Copy verbatim the block of lines in the entries below whose first line contains "Au 0 5.742 12.262" and whose last line contains "Pd 1.984 7.148 13.713". Leave out all other lines.

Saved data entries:
================================
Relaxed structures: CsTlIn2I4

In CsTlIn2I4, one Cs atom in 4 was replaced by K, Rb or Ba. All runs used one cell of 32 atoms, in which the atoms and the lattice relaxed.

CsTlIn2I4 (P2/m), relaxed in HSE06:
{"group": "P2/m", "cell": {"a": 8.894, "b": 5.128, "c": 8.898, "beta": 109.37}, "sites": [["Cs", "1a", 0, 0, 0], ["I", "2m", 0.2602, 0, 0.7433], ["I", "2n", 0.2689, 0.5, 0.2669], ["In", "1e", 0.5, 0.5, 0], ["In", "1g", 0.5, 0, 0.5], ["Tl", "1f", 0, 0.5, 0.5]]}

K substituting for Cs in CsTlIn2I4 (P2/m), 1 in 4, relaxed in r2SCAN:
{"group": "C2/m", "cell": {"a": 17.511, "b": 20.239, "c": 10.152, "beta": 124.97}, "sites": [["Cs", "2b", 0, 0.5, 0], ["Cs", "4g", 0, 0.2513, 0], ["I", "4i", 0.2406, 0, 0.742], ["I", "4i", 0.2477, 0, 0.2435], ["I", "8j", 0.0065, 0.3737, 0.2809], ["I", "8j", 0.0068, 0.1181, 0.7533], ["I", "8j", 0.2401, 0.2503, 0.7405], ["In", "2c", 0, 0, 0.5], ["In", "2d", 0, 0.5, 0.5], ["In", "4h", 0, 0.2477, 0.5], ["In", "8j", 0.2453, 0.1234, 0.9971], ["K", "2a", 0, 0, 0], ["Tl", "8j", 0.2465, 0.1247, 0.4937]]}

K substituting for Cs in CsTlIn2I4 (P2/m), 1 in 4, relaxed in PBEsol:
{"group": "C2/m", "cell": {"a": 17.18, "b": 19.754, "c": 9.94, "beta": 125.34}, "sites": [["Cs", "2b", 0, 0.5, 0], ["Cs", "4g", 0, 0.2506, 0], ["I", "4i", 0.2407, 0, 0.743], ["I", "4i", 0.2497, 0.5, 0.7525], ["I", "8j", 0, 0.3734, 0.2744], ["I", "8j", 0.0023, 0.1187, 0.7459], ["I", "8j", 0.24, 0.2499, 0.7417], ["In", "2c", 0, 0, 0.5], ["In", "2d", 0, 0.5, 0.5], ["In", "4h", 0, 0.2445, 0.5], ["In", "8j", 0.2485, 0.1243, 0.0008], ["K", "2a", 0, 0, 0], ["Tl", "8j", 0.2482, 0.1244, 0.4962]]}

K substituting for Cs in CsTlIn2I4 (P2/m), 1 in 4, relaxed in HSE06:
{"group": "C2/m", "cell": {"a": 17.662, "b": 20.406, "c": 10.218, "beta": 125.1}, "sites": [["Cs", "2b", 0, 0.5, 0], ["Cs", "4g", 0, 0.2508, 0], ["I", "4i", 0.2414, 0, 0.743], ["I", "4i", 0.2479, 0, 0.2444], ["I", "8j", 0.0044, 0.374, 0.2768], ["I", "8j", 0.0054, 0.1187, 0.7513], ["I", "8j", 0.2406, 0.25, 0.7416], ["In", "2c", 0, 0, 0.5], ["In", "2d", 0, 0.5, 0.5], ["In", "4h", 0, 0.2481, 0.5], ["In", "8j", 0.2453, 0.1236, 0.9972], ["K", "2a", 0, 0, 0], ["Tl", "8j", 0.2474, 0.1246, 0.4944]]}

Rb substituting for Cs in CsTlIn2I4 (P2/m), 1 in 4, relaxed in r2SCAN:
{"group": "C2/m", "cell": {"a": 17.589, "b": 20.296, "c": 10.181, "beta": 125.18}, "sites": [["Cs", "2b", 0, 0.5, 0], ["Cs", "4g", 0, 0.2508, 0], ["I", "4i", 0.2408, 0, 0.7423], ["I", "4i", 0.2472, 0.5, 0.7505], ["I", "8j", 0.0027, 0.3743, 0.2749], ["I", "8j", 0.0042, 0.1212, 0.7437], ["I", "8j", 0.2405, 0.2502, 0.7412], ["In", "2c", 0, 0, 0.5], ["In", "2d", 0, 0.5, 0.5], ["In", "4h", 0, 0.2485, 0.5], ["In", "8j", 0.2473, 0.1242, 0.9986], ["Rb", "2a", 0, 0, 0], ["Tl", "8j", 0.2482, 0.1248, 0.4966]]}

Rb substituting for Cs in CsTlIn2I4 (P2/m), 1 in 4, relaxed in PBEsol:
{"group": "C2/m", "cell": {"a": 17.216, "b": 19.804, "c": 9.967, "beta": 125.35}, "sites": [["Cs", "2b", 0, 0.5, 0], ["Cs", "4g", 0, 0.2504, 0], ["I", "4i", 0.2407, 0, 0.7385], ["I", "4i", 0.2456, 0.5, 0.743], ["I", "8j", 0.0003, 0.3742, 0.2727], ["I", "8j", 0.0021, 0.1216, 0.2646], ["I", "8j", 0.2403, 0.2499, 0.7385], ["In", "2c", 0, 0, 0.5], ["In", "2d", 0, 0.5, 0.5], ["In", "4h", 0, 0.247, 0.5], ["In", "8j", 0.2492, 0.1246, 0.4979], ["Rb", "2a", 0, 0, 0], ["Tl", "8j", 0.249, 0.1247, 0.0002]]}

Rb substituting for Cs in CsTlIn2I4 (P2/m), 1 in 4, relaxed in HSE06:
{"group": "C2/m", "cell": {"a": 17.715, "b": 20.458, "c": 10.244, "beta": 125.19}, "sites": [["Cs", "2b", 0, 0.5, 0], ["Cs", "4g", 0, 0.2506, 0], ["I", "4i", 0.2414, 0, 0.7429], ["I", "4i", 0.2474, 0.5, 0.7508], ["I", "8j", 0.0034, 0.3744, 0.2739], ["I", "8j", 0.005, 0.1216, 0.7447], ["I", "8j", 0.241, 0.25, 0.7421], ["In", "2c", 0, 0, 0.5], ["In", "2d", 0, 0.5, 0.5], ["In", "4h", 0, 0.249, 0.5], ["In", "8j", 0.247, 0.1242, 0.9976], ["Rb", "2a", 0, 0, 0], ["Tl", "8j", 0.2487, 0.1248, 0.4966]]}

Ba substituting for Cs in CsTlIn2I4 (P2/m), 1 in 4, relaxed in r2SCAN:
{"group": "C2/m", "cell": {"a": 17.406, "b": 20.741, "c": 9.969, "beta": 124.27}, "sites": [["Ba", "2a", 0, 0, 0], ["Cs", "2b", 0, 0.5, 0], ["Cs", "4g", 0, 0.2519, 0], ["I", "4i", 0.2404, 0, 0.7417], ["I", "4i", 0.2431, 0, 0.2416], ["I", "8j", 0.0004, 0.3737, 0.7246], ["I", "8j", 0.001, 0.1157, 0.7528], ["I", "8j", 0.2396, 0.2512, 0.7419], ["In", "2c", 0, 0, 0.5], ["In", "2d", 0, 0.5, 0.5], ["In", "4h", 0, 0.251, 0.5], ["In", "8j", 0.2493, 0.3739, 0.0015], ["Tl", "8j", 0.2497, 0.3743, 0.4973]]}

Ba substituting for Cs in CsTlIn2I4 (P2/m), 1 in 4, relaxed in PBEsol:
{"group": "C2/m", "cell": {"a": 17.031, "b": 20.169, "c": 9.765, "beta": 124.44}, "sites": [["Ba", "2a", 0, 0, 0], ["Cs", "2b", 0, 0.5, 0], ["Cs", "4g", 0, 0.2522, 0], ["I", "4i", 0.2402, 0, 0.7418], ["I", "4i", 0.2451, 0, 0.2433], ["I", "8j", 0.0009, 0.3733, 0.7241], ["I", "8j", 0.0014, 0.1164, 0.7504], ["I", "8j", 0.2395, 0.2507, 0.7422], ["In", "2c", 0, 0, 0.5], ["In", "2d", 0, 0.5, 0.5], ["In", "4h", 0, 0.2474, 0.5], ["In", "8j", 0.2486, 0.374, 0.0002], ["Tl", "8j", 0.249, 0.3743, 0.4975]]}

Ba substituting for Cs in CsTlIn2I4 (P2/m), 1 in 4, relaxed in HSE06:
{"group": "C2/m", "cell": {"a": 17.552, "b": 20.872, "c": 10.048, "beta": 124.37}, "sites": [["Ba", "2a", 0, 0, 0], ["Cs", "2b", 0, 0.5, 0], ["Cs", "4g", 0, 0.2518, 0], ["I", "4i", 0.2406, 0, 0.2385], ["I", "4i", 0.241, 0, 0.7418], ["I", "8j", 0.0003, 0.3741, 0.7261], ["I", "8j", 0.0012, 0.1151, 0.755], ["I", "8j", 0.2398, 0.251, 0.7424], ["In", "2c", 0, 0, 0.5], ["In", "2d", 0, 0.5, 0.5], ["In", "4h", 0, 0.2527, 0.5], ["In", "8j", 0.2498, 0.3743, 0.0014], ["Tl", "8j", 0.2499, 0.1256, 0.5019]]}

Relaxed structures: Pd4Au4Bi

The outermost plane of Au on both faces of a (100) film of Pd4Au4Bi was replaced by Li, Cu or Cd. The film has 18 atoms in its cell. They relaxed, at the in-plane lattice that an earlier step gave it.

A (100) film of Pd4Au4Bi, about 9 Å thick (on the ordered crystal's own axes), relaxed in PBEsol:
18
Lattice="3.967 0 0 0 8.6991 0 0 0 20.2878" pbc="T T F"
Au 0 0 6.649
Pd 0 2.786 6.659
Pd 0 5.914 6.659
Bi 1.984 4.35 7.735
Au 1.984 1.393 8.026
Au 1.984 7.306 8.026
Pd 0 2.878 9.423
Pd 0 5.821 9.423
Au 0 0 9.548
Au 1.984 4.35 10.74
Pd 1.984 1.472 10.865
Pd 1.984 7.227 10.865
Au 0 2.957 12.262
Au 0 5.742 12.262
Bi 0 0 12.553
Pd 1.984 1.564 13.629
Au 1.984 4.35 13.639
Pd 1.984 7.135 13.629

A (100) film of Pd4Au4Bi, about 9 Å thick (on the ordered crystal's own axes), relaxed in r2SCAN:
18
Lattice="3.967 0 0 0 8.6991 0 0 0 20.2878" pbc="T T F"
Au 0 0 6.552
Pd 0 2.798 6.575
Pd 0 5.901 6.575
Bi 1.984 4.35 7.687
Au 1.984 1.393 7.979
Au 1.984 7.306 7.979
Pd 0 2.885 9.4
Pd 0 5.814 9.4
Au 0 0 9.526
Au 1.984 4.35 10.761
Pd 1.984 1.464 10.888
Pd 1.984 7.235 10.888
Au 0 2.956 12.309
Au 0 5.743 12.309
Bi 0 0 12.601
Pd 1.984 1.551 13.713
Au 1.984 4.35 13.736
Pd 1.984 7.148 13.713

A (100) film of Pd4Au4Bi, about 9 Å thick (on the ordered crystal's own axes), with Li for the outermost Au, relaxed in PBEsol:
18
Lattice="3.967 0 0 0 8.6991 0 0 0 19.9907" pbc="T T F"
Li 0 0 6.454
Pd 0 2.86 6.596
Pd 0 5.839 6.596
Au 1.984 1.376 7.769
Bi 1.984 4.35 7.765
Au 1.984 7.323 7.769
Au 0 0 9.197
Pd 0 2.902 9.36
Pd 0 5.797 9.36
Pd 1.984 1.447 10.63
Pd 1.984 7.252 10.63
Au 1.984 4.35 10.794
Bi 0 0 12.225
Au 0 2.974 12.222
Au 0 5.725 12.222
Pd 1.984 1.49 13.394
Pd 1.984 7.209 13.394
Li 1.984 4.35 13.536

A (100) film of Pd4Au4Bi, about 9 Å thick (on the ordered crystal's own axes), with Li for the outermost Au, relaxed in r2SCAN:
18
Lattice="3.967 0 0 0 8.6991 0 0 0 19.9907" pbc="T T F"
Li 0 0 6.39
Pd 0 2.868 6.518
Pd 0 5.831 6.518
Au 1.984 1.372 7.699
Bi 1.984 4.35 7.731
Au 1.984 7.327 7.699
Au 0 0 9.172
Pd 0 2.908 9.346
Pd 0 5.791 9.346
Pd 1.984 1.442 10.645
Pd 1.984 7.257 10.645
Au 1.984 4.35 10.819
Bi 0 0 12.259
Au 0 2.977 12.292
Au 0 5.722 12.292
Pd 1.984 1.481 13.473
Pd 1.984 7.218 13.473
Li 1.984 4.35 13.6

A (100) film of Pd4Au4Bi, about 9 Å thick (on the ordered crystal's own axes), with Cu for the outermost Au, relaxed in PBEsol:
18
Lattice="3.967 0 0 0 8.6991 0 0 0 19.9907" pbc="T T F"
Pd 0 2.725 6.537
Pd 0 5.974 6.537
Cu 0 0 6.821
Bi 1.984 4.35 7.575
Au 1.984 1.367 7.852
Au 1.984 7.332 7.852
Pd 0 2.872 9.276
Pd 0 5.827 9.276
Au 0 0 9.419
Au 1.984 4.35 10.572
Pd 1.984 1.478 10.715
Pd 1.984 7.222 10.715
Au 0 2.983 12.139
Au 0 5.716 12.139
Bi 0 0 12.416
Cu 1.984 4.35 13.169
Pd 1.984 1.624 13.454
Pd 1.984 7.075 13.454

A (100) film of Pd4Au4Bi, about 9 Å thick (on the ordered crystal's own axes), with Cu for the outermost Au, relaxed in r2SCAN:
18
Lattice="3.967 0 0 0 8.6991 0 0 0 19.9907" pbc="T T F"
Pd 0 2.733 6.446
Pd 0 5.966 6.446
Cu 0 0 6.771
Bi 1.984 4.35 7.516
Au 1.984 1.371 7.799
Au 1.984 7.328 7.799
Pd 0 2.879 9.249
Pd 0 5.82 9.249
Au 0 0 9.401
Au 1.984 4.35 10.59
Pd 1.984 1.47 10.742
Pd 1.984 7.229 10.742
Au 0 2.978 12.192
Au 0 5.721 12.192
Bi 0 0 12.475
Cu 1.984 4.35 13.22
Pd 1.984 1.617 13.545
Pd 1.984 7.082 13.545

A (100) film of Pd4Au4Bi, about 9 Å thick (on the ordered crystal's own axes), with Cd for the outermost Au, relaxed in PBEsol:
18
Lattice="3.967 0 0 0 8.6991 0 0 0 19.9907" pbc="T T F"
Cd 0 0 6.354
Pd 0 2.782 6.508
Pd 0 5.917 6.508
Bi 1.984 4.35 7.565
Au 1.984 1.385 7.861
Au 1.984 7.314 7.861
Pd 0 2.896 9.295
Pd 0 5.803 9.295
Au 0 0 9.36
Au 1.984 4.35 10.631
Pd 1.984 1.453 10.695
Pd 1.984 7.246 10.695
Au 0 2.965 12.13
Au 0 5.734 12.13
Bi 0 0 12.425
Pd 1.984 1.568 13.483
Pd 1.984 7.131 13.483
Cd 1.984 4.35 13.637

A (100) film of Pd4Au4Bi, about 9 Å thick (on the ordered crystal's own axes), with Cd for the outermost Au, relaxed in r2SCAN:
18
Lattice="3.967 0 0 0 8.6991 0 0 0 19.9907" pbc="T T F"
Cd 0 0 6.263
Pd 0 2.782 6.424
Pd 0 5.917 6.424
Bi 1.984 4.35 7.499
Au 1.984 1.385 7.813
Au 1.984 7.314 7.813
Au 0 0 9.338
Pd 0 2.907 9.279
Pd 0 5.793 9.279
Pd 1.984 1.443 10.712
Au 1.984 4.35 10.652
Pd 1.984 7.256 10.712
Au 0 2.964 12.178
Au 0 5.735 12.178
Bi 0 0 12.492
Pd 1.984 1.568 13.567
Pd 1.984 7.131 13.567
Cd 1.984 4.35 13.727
================================
## TASK ANSWER
Au 0 5.742 12.262
Bi 0 0 12.553
Pd 1.984 1.564 13.629
Au 1.984 4.35 13.639
Pd 1.984 7.135 13.629

A (100) film of Pd4Au4Bi, about 9 Å thick (on the ordered crystal's own axes), relaxed in r2SCAN:
18
Lattice="3.967 0 0 0 8.6991 0 0 0 20.2878" pbc="T T F"
Au 0 0 6.552
Pd 0 2.798 6.575
Pd 0 5.901 6.575
Bi 1.984 4.35 7.687
Au 1.984 1.393 7.979
Au 1.984 7.306 7.979
Pd 0 2.885 9.4
Pd 0 5.814 9.4
Au 0 0 9.526
Au 1.984 4.35 10.761
Pd 1.984 1.464 10.888
Pd 1.984 7.235 10.888
Au 0 2.956 12.309
Au 0 5.743 12.309
Bi 0 0 12.601
Pd 1.984 1.551 13.713
Au 1.984 4.35 13.736
Pd 1.984 7.148 13.713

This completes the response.